▶ [Task details]: Lines from the top of the entries through the line that has "Hg₂MgS₃; I4̄m2, no." must be duplicated exactly, and no others.

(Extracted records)
------

With ωB97X, we obtain for Sb substituting for Ti in Ruddlesden–Popper Sr₃Ti₂O₇ [I4/mmm] (substituted fraction x = 1/8) (remark: doubtful: the run may have ended in a false, metastable or unconverged electronic or spin state) a calculated widest gap near the Fermi level of 6.004 eV, a net spin moment of the cell of 0.000 μB and a largest spin moment on one atom of 0.000 μB. When undoped Sr3Ti2O7 (I4/mmm) is measured, the band gap is 3.14 eV (powder, UV-visible diffuse reflectance).
Calculations on a neutral Si antisite on the C site in orthorhombic GeSiCSn [I2₁2₁2₁] (periodic cell with 32 atoms) with LC-ωPBE yield a calculated widest gap near the Fermi level of 4.916 eV and a calculated gap between filled and empty levels of 4.916 eV.
With mTASK, we obtain for a two-dimensional crystal of ScBiSb₂Se₆ a calculated widest gap near the Fermi level of 1.700 eV and a calculated gap between filled and empty levels of 1.700 eV.
With HSE06, we obtain for Mo substituting for Ti (site 1 of 2) in orthorhombic barium titanium oxide (BaTiO₃) [C222₁] (substituted fraction x = 1/6) (remark: doubtful: a hybrid seldom loses a moment, so this one has probably kept a false state from its start) a calculated widest gap near the Fermi level of 2.525 eV, a calculated gap between filled and empty levels of 0.000 eV, a net spin moment of the cell of 0.000 μB and a largest spin moment on one atom of 0.000 μB. When undoped BaTiO3 (perovskite, P4mm) is measured, the band gap is 3.3 eV (approximate).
Simulation summary

1. I2 Rb1 [C2/m]: LDA mean atomic volume 43.1 Å^3/atom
DFT results

Compound; Symmetry; Case; Method; Bulk modulus [GPa]; experiment
AlGaScN₃; P3m1, no. 156; -; r²SCAN; 238; -
Pb₃La; Pm3̄m, no. 221; at 8 GPa; GGA-PBEsol; 91; -
Al₅RhMoW; P4/mmm, no. 123; -; GGA-PBEsol; 167; -
B₂NP; I4̄2d, no. 122; -; GFN1-xTB (tight binding); 243; -
ScB2C2; P4/mbm; -; LDA; 206; -
Sc3PtAu2; P-3m1; -; PET-OMAD-S (machine-learned potential); 120; -
chalcopyrite zinc silicon diarsenide; I4̄2d, no. 122; -; PET-OMAD-S (machine-learned potential); 71; -
Hg₂MgS₃; I4̄m2, no. 119; -; PET-OMAD-S (machine-learned potential); 57; -
ScB₂ (scandium diboride); P6/mmm, no. 191; on the lattice of YB2; GGA-PBEsol; 92; ScB2 (P6/mmm): bulk modulus = 196 GPa (powder, high-pressure X-ray diffraction)
PtPdGe; I4̄m2, no. 119; -; PET-OMat-S (machine-learned potential); 155; -
rock-salt ScSb; Fm-3m; -; GGA-PBEsol; 72; bulk modulus = 58 GPa
LuPd2Si2; I4/mmm; -; GGA-PBEsol; 148; -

Calculated properties

LAK on r2SCAN geometries gives an O atom (bonded to 1 In, 1 Ga and 2 Zn at 1.82 to 2.32 Å) in a-In–Ga–Zn–O with cation ratio In:Ga:Zn = 1:3:2 (defect-free quenched configuration #4) (remark: such values missed their lab check; a learned potential made the glass; the sign means little, as η is near 1) a ¹⁷O C_Q of 2.90 MHz.
CCSD(T)//ωB97X-D3(BJ) gives the gas-phase ion-pair formation e⁻ + HNMe2 → NMe2⁺ + H⁻ + e⁻ (parent molecule: dimethylamine) (remark: not checked against measurements; a ground state's spin is unsure; the ion is taken intact, though it has a lower isomer) a 0 K thermochemical limit for the reaction of 12.18 eV.
DFT-r2SCAN predicts that Si at the Li position (SiLi) in trigonal LiNbO3 has a QTAIM charge of the Si atom with the defect in the +3 charge state of 3.32 e.
transition-state theory on r2SCAN+rVV10 gives the reaction N-H* + WOCl4 → N-WOCl3* + HCl on non-crystalline Si3N4 with 4.3 surface NH2 and 4.3 surface NH per square nanometer (1.16 nm² periodic slab, gas held at 10 Pa) (remark: this method missed its lab check on sticking probabilities; includes a surface proton's move; its edge-sharing tetrahedra may be unusually reactive; one patch of a glass that a learned potential made; the saddle may be that of another motion; the slab has a lower form) a log10 of the net rate per site in s⁻¹ at 150 °C, ignoring competing reactions of -0.4, a log10 of the net rate per site in s⁻¹ at 250 °C, ignoring competing reactions of 2.7, a log10 of the net rate per site in s⁻¹ at 350 °C, ignoring competing reactions of 4.0 and a log10 of the net rate per site in s⁻¹ at 450 °C, ignoring competing reactions of 4.0.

Calculated properties

Q: What does HSE06-D3(BJ)//r2SCAN+rVV10 give for the etch step (*Si)3SiF + H2O(g) → (*Si)2SiF(OH) + *SiH (H2O breaking the Si-Si back bond) on Si(111), with one F on each top Si atom (1.15 nm² cell) (remark: not checked against measurements)?
A: The adsorption energy of the pre-reaction complex (negative if exothermic) is -0.18 eV and the reaction energy ΔE_r (product relative to isolated reactants) is -0.16 eV.

Task: estimate the rev-vdW-DF2//r2SCAN+rVV10 result for the etch step (*O)3SiBr + HCl(g) → (*O)3SiCl + HBr(g) (HCl replacing Br) on hydroxylated (101) face of α-cristobalite (SiO₂) bearing 4.9 Q³ silanols per nm² (in-plane cell area of 1.63 nm²) (remark: not checked against measurements).
Answer: adsorption energy of the pre-reaction complex (negative if exothermic) -0.42 eV, ΔE_rxn with reactants and products at infinite separation -0.04 eV, energy of the adsorbed products relative to the separated reactants -0.32 eV and desorption energy E_des of the volatile product 0.28 eV

Q: What does HSE06-D3(BJ)//r2SCAN+rVV10 with a CCSD(T) cluster correction give for the etch step (*N)2(*NH)SiF + H2O(g) → (*N)2SiF(OH)···*NH2 (H2O adding across the Si-N back bond (to *NH); biaxially strained by -4%) on β-Si₃N₄(0001) with surface group densities of 6.0 nm⁻² for NH₂ and 6.0 nm⁻² for NH (in-plane cell area of 1.38 nm²) (remark: not checked against measurements)?
A: The adsorption energy of the pre-reaction complex (negative if exothermic) is -0.41 eV and the reaction energy ΔE_r (product relative to isolated reactants) is 0.79 eV.

Task: estimate the rev-vdW-DF2//r2SCAN+rVV10 result for the reaction NH3(g) → NH2* + H* (dissociative adsorption; NH2 goes to the Si atom and H to the Ge atom) at neighbouring atoms of two dimers in one row (bare Si and bare Ge) on bare Si(001)-2×1 surface (surface supercell of 2.36 nm²) (remark: not checked against measurements; the adsorbed state is at another site).
Answer: precursor-state adsorption energy before reaction (negative = bound) -1.49 eV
Calculated properties

r2SCAN+rVV10 run on ZrHI3 [Ima2] finished: calculated least direct gap with spin-orbit coupling = 2.10 eV
DFT-r2SCAN run on Tl2HAsO4 [P1] finished: calculated least direct gap with spin-orbit coupling = 3.46 eV
DFT-r2SCAN run on K2Hf(BO3)2 [R-3m] finished: calculated least direct gap with spin-orbit coupling = 4.65 eV
DFT-r2SCAN run on BiHfSbO6 [P-31c] finished: calculated least direct gap with spin-orbit coupling = 2.41 eV
DFT-r2SCAN run on strontium tantalum gallium silicate [P321] finished: calculated least direct gap with spin-orbit coupling = 4.76 eV
r2SCAN+rVV10 run on La5AgTe8 [I-4] finished: calculated least direct gap with spin-orbit coupling = 1.08 eV
r2SCAN+rVV10 run on CsAuBr6 [P-1] finished: calculated least direct gap with spin-orbit coupling = 1.44 eV
DFT-r2SCAN run on ZrTiRh2Bi2 [Pm] finished: calculated least direct gap with spin-orbit coupling = 1.01 eV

Computed values

* CuPt7 [Fm-3m, #225]: DFT-PBEsol ΔHf -0.1 eV/atom
* Br6Cs2InSc [Fm-3m, #225]: DFT-PBE G_VRH 5.71 GPa, isotropic Young's modulus in the Voigt–Reuss–Hill (VRH) scheme 15.66 GPa, C11 43.51 GPa, C12 8.81 GPa, C44 2.09 GPa
* Cl2MoP2W [P-6m2, #187]: RPBE density of states within about 0.2 eV of the Fermi energy 0.816 states/eV per atom
* ordered Ta0.5Nb0.5C [P4/mmm, #123]: DFT (r2SCAN) (remark: doubtful: it includes the strain energy of another functional's geometry) ΔHf -0.7 eV/atom
* Cd2MgS4Zn [P2221, #17]: MACE-MPA-0 (machine-learned potential) lowest q = 0 optical phonon frequency ν_opt (minus sign if imaginary) 49.04 cm⁻¹
* Al2N3Y [Immm, #71], in the unit cell of YSc2N3: hybrid DFT (HSE06) calculated lowest direct bandgap 2.214 eV
* S8Sn3Zr [R-3m, #166]: DFT-PBEsol mh* (harmonic average over directions) 0.856 mₑ
* AgAl2CuNi2 [Amm2, #38], +2.4% biaxial strain parallel to (001): DFT-PBEsol density of states within about 0.2 eV of the Fermi energy 0.399 states/eV per atom, elastic strain energy 14.23 meV per atom, mean in-plane stress σ∥ (positive = tensile) 6.055 GPa
* YInGa2N4 [Cm]: HSEsol calculated VBM–CBM gap 1.5 eV
* anti-CdCl2-type cesium oxide, -2.25% biaxial strain parallel to (0001): DFT (r2SCAN) lowest q = 0 optical phonon frequency ν_opt (minus sign if imaginary) 51.85 cm⁻¹
* Nb2TaN3 [P-6m2], at 4 GPa: DFT (LDA) volume 10 Å³ per atom
* ZrO2 [P42/nmc]: DFT-PBEsol low-frequency dielectric constant 51 [measured: static permittivity = 26 (tetragonal, ceramic, 298 K, at 100 kHz)]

------

▶ [Answer box]:
With ωB97X, we obtain for Sb substituting for Ti in Ruddlesden–Popper Sr₃Ti₂O₇ [I4/mmm] (substituted fraction x = 1/8) (remark: doubtful: the run may have ended in a false, metastable or unconverged electronic or spin state) a calculated widest gap near the Fermi level of 6.004 eV, a net spin moment of the cell of 0.000 μB and a largest spin moment on one atom of 0.000 μB. When undoped Sr3Ti2O7 (I4/mmm) is measured, the band gap is 3.14 eV (powder, UV-visible diffuse reflectance).
Calculations on a neutral Si antisite on the C site in orthorhombic GeSiCSn [I2₁2₁2₁] (periodic cell with 32 atoms) with LC-ωPBE yield a calculated widest gap near the Fermi level of 4.916 eV and a calculated gap between filled and empty levels of 4.916 eV.
With mTASK, we obtain for a two-dimensional crystal of ScBiSb₂Se₆ a calculated widest gap near the Fermi level of 1.700 eV and a calculated gap between filled and empty levels of 1.700 eV.
With HSE06, we obtain for Mo substituting for Ti (site 1 of 2) in orthorhombic barium titanium oxide (BaTiO₃) [C222₁] (substituted fraction x = 1/6) (remark: doubtful: a hybrid seldom loses a moment, so this one has probably kept a false state from its start) a calculated widest gap near the Fermi level of 2.525 eV, a calculated gap between filled and empty levels of 0.000 eV, a net spin moment of the cell of 0.000 μB and a largest spin moment on one atom of 0.000 μB. When undoped BaTiO3 (perovskite, P4mm) is measured, the band gap is 3.3 eV (approximate).
Simulation summary

1. I2 Rb1 [C2/m]: LDA mean atomic volume 43.1 Å^3/atom
DFT results

Compound; Symmetry; Case; Method; Bulk modulus [GPa]; experiment
AlGaScN₃; P3m1, no. 156; -; r²SCAN; 238; -
Pb₃La; Pm3̄m, no. 221; at 8 GPa; GGA-PBEsol; 91; -
Al₅RhMoW; P4/mmm, no. 123; -; GGA-PBEsol; 167; -
B₂NP; I4̄2d, no. 122; -; GFN1-xTB (tight binding); 243; -
ScB2C2; P4/mbm; -; LDA; 206; -
Sc3PtAu2; P-3m1; -; PET-OMAD-S (machine-learned potential); 120; -
chalcopyrite zinc silicon diarsenide; I4̄2d, no. 122; -; PET-OMAD-S (machine-learned potential); 71; -
Hg₂MgS₃; I4̄m2, no. 119; -; PET-OMAD-S (machine-learned potential); 57; -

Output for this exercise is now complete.